Tuesday, August 11, 2009

The Cover Letter

I'm afraid you're going to have to address it to a dummy editor. There's no other way to go about it. If you do get ahold of a real editor's name somewhere, your submission will still get relegated to slush once anyone opens it. Seriously, I do it every day.

Introduce your manuscript, making the title salient. Briefly describe the key plot points and the hook, the selling point, what makes it special. If you don't know what your hook is, find one in your MS or rewrite it.

Include relevant information about yourself. Have you written anything that's been reproduced for profit? That would be great. Do you have specialized knowledge about the topic of your novel? Excellent. Some degree of recognition in a related field? Fabulous.

Don't be crazy. Don't. Be. Crazy. If I love your MS, but you rambled about unrelated issues and formative influences on your work, it'll make me nervous. There will be plenty of time to play Eccentric Artist when you're a bestselling millionaire. If you put the Crazy in your cover letter, it will not charm us. It'll make us not want to have to interact with you long enough and intensely enough to publish your book. I ask the interns to watch for the Crazy and not to let it near me.

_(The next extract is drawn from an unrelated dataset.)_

DFT results

Within DFT (PBEsol), Hf3SnO8 (space group P3m1, trigonal) is found to have a computed minimum direct band gap of 3.884 eV.
Pt4SiGe3 (space group I4mm) was studied in MACE-MPA-0 (machine-learned potential), where its lowest q = 0 optical phonon frequency ν_opt (minus sign if imaginary) equals 43.57 cm-1.
Within DFT (PBE), Nb2O5 (space group P2/m, monoclinic) is found to have a computed VBM–CBM gap of 1.55 eV. When it is measured, the band gap is 3.1 eV (monoclinic, powder, diffuse reflectance spectroscopy).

Things Which Lack Relevance
Your 10-page academic Cv.
Pictures of the dog/granchildren who inspired the story.
How long it took you to write it.
Details about your family.
Personal details that don't speak to your ability to write your book.
Begging. Seriously. It does not give us that publishy feeling.
Your independent "market research" (more on this later.) No one cares that your friends and children loved it. We barely care if our friends and children love it.